Connie's vast experience has indeed made her an expert in pattern making for real women. Unfortunately, she had very little good to say about the commercial pattern industry. Her contention is that they have failed to adapt to today's trends -- I totally agree -- and do not make patterns that trully understand the female body, especially the aging female body -- here here. As a result their patterns are not truly designed to fit, something, I'm sad to say, speaks directly to me.
She spoke directly to the issues that I face everyday with every commercial pattern I use. She explained how commerical patterns are designed and the where and why they fail to fit properly. Key among those reasons is that most in that industry have had no real experience making patterns for fashion houses that must design clothes that actually fit or they don't survive as a business for very long.
During the class she fit a few students with sample garments made from her line of 'master' patterns. These students were like you and me, with lumps and bumps everywhere. The samples fit these women like gloves. No gaps, perfect armholes, perfect necklines on not so perfect bodies. I was amazed.
The following day I visited her booth at the show to be fitted with one of her samples to see if these so called 'master' patterns would work for me. Hip hip hoorah indeed! Like a glove, they fit me better than any pattern I have had to work hours to adjust.
Connie's master patterns work like slopers or blocks. These are basic silhouettes that can be used as templates for designing new styles, a concept I believe in strongly and recently wrote about for Sew News magazine (Core Wardrobe Patterns). More importantly, they will be used to correct the fit of any commercial pattern I use from now on.
I purchased three of her 'master' patterns. The basic side bust dart/waist dart bodice, a princess seam bodice and a bodice pattern for knits -- essentially a T-shirt pattern. From these I can make almost anything. I also purchased her latest edition book on patternmaking. I've only just begun to read this 500 page bible and so far it is wonderful. Written primarily as a textbook for fashion design students it is comprehensive, very carefully detailed to minimize any misinterpretations, yet easy for any sewer to implement.
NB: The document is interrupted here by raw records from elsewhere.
ML-r2SCAN+rVV10 predicts that a Cu (111)/X2 oxyorthosilicate-structured Y2SiO5 (−111) stack (remark: this method failed a lab check) has a work of interfacial separation per unit area of 0.99 J/m^2.
ML-r2SCAN+rVV10 gives Ir(111) on ZnWO4(010) (wolframite structure) (remark: this method failed a lab check) a work of interfacial separation per unit area of 1.02 J/m^2.
ML-r2SCAN+rVV10 gives a RuAl (110)/fluorite-structured SrF2 (111) stack (remark: this method failed a lab check) a work of interfacial separation per unit area of 0.50 J/m^2.
ML-r2SCAN+rVV10 gives a NiAl (110)/rutile-structured ZnF2 (110) stack (remark: this method failed a lab check) a work of interfacial separation per unit area of 0.74 J/m^2.
ML-r2SCAN+rVV10 predicts that a Sn (100)/baryte-structured BaSO4 (001) stack (remark: this method failed a lab check) has a work of interfacial separation per unit area of 0.31 J/m^2.
ML-r2SCAN+rVV10 gives a Ru (0001)/rock salt-structured HfC (001) stack (remark: this method failed a lab check) a work of interfacial separation per unit area of 3.52 J/m^2.
ML-r2SCAN+rVV10 gives a Fe (110)/B-terminated rhenium diboride-structured ReB2 (0001) stack (remark: this method failed a lab check) a work of interfacial separation per unit area of 4.22 J/m^2.
ML-r2SCAN+rVV10 gives a Na (110)/anti-rutile-structured Ti2N (101) stack (remark: this method failed a lab check) a work of interfacial separation per unit area of 1.12 J/m^2.
ML-r2SCAN+rVV10 predicts that a Sb (0001)/zircon-structured ScPO4 (100) stack (remark: this method failed a lab check) has a work of interfacial separation per unit area of 0.29 J/m^2.
ML-r2SCAN+rVV10 gives Pb(001) on SrMoO4(112) (scheelite structure) (remark: this method failed a lab check) a work of interfacial separation per unit area of 0.36 J/m^2.
ML-r2SCAN+rVV10 predicts that a Ce (111)/Al-terminated γ-LiAlO2-structured LiAlO2 (101) stack (remark: this method failed a lab check) has a work of interfacial separation per unit area of 2.16 J/m^2.
ML-r2SCAN+rVV10 gives W(110) on C(0001) (graphite structure) (remark: this method failed a lab check) a work of interfacial separation per unit area of 0.83 J/m^2.
ML-r2SCAN+rVV10 gives Cu(001) on Ti-ended Ti3SiC2(0001) (312 MAX structure) (remark: this method failed a lab check) a work of interfacial separation per unit area of 4.23 J/m^2.
ML-r2SCAN+rVV10 gives a Cu (001)/rhenium diboride-structured ReB2 (10−10) stack (remark: this method failed a lab check) a work of interfacial separation per unit area of 3.96 J/m^2.
ML-r2SCAN+rVV10 gives Au(001) on Ni2B(101) (CuAl2 structure) (remark: this method failed a lab check) a work of interfacial separation per unit area of 3.08 J/m^2.
ML-r2SCAN+rVV10 predicts that a Sr (111)/Zr-terminated aluminium diboride-structured ZrB2 (0001) stack (remark: this method failed a lab check) has a work of interfacial separation per unit area of 1.81 J/m^2.
ML-r2SCAN+rVV10 gives Rh(001) on Ga2O3(0001) (corundum structure) (remark: this method failed a lab check) a work of interfacial separation per unit area of 1.68 J/m^2.
ML-r2SCAN+rVV10 predicts that Os(0001) on Ni2B(112) (CuAl2 structure) (remark: this method failed a lab check) has a work of interfacial separation per unit area of 4.80 J/m^2.
ML-r2SCAN+rVV10 gives CuAu(101) on ZrSi2(001) (C49 structure) (remark: this method failed a lab check) a work of interfacial separation per unit area of 2.60 J/m^2.
ML-r2SCAN+rVV10 gives a Tl (0001)/B-terminated CuAl2-structured Mo2B (001) stack (remark: this method failed a lab check) a work of interfacial separation per unit area of 1.54 J/m^2.
ML-r2SCAN+rVV10 predicts that a Bi (0001)/Al-terminated 211 MAX-structured Ti2AlC (0001) stack (remark: this method failed a lab check) has a work of interfacial separation per unit area of 0.77 J/m^2.
ML-r2SCAN+rVV10 gives a RuAl (110)/olivine-structured Mg2SiO4 (100) stack (remark: this method failed a lab check) a work of interfacial separation per unit area of 0.99 J/m^2.
ML-r2SCAN+rVV10 gives a NiAl (110)/orthorhombic perovskite-structured NaTaO3 (001) stack (remark: this method failed a lab check) a work of interfacial separation per unit area of 1.01 J/m^2.
ML-r2SCAN+rVV10 gives a Ni (001)/FeB-structured TiB (210) stack (remark: this method failed a lab check) a work of interfacial separation per unit area of 4.81 J/m^2.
{"formula": "GaN–a-Ho0.9Ca0.1O1.45 interface", "xc": "ML-r²SCAN with hybrid band edges", "remark": "a learned potential made the glass; this method failed a lab check; 4f levels left out", "CBO (Ho0.9Ca0.1O1.45 minus GaN) [eV]": 1.29}
{"formula": "face-centered cubic Pt(110)/cubic FeS2(100) interface", "xc": "ML-r²SCAN+rVV10", "remark": "this method failed a lab check", "ideal work of separation (W_sep) [J m-2]": 2.41}
{"formula": "Nb42In7Bi7As", "sg": "Pmmn", "xc": "ML-r2SCAN meta-GGA", "estimated band-gap energy [eV]": 0.00}
{"formula": "GaN–a-Si0.7Tb0.3O1.85 interface", "xc": "ML-r²SCAN with hybrid band edges", "remark": "a learned potential made the glass; this method failed a lab check; 4f levels left out", "CBO (Si0.7Tb0.3O1.85 minus GaN) [eV]": 3.29}
{"formula": "Sr2Cu4BiSb3", "sg": "C2, no. 5", "xc": "ML-HSE06 hybrid DFT", "estimated band-gap energy [eV]": 0.00}
{"formula": "Mn4Co5S4", "sg": "P-43m", "xc": "ML-r2SCAN meta-GGA", "ΔHf [eV atom⁻¹]": -0.37}
{"formula": "Sr4ZrZnAu(211) surface", "sg": "Pm-3m, no. 221", "xc": "ML-r2SCAN meta-GGA", "work function [eV]": 2.58}
{"formula": "HfV(BO3)2", "sg": "R-3, no. 148", "case": "neutral vacant O site (Va_O), O-rich", "xc": "ML-r²SCAN+U", "E_f [eV]": 7.06}
{"formula": "AuZnBi", "sg": "R-3m", "case": "(10-17) surface", "xc": "ML-r²SCAN+rVV10", "work function [eV]": 4.30}
{"formula": "tetragonal Ba2PbO4(001)/cubic Si(111) heterojunction, lattice match 2", "xc": "ML-r²SCAN+rVV10 with HSE06 band edges", "valence-band offset (Ba2PbO4 minus Si) [eV]": -1.76}
{"formula": "Al(111)–zircon-type ScPO4(100) interface", "xc": "ML-r²SCAN+rVV10 with HSE06 band edges", "barrier height ΦBn [eV]": 1.55}
{"formula": "non-crystalline La–Al–Si–O (25.6 at.% La, 7.4 at.% Al, 5.8 at.% Si and 61.2 at.% O)", "xc": "ML-r2SCAN meta-GGA", "remark": "a learned potential made the glass", "estimated band gap including tail states [eV]": 4.16}
{"formula": "MgCd3S4", "sg": "P-43m", "case": "Ru on Cd's site", "xc": "ML-HSE06 hybrid DFT", "remark": "further charges may be stable", "(0/+1) thermodynamic transition level above the valence band edge [eV]": 1.18}
{"formula": "Sr2Cd3F10(001) surface", "sg": "C2/m, no. 12", "xc": "ML-r2SCAN meta-GGA", "γ_surf [J m-2]": 0.54}
{"formula": "ordered In0.5Al0.5P", "sg": "P-4m2, no. 115", "case": "H in an interstitial position (H_i)", "xc": "an ML model of the study of a defect (r²SCAN, against HSE06's band edges)", "remark": "further charges may be stable", "defect formation enthalpy at mid-gap EF under the growth conditions most favourable to the defect [eV]": 1.95}
{"formula": "crystalline TaVN2/a-ZrO2", "xc": "ML-r2SCAN meta-GGA", "remark": "a learned potential made the glass", "unrelaxed interfacial separation energy per unit area [J m-2]": 2.52}
{"formula": "Cr2Ag8Te5Se5", "sg": "P-3m1, no. 164", "xc": "ML-r²SCAN+rVV10", "ΔHf [eV atom⁻¹]": -0.17}
{"formula": "ScB12 contact to BAs(001)", "xc": "ML-r2SCAN meta-GGA", "specific interfacial energy [J m-2]": 1.71}
{"formula": "Ag2NiSiTeSe3", "sg": "Cm, no. 8", "case": "neutral vacant Se site (VSe), Se-rich", "xc": "ML-r²SCAN+rVV10", "E_f [eV]": 1.74}
{"formula": "GeSe3(010) surface", "sg": "Pna21, no. 33", "case": "from the bulk band edges", "xc": "ML-r²SCAN+rVV10", "ionization potential (IP) [eV]": 5.83}
{"formula": "V2Ni9Zn(113) surface", "sg": "P4/mmm, no. 123", "xc": "ML-r2SCAN meta-GGA", "work function [eV]": 4.99}
{"formula": "K2Y2Cd2S3O15", "sg": "P212121, no. 19", "xc": "ML-r2SCAN meta-GGA", "effective mass of electrons [m_0]": 0.59}
{"formula": "PuSiO4", "sg": "C2/m, no. 12", "case": "Cr at the Pu position (CrPu)", "xc": "ML-r²SCAN+rVV10 with HSE06 band edges", "remark": "further charges may be stable", "(0/+1) thermodynamic transition level above the valence band edge [eV]": 1.03}
{"formula": "Hg0.6875Cd0.0625Mg0.25Te0.875Se0.125/In0.8125Al0.1875P on Zn0.6875Mg0.3125S(001)", "xc": "ML-HSE06+SOC", "remark": "this method failed a lab check", "conduction-band offset (In0.8125Al0.1875P minus Hg0.6875Cd0.0625Mg0.25Te0.875Se0.125) [eV]": 0.82}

This was the first time meeting Connie and I am so glad I did. She has been in very poor health and is facing a slow and long recovery. As a result, she announced the class I attended was be the last all day workshop she would conduct out of her home state of Washington. She would have to limit her extensive travel demands and stick closer to home so she could restore her health. My very best wishes to her in her recovery as she has a lot to offer the sewing community. And, my sincere thanks for having been among the last few to benefit from her workshop.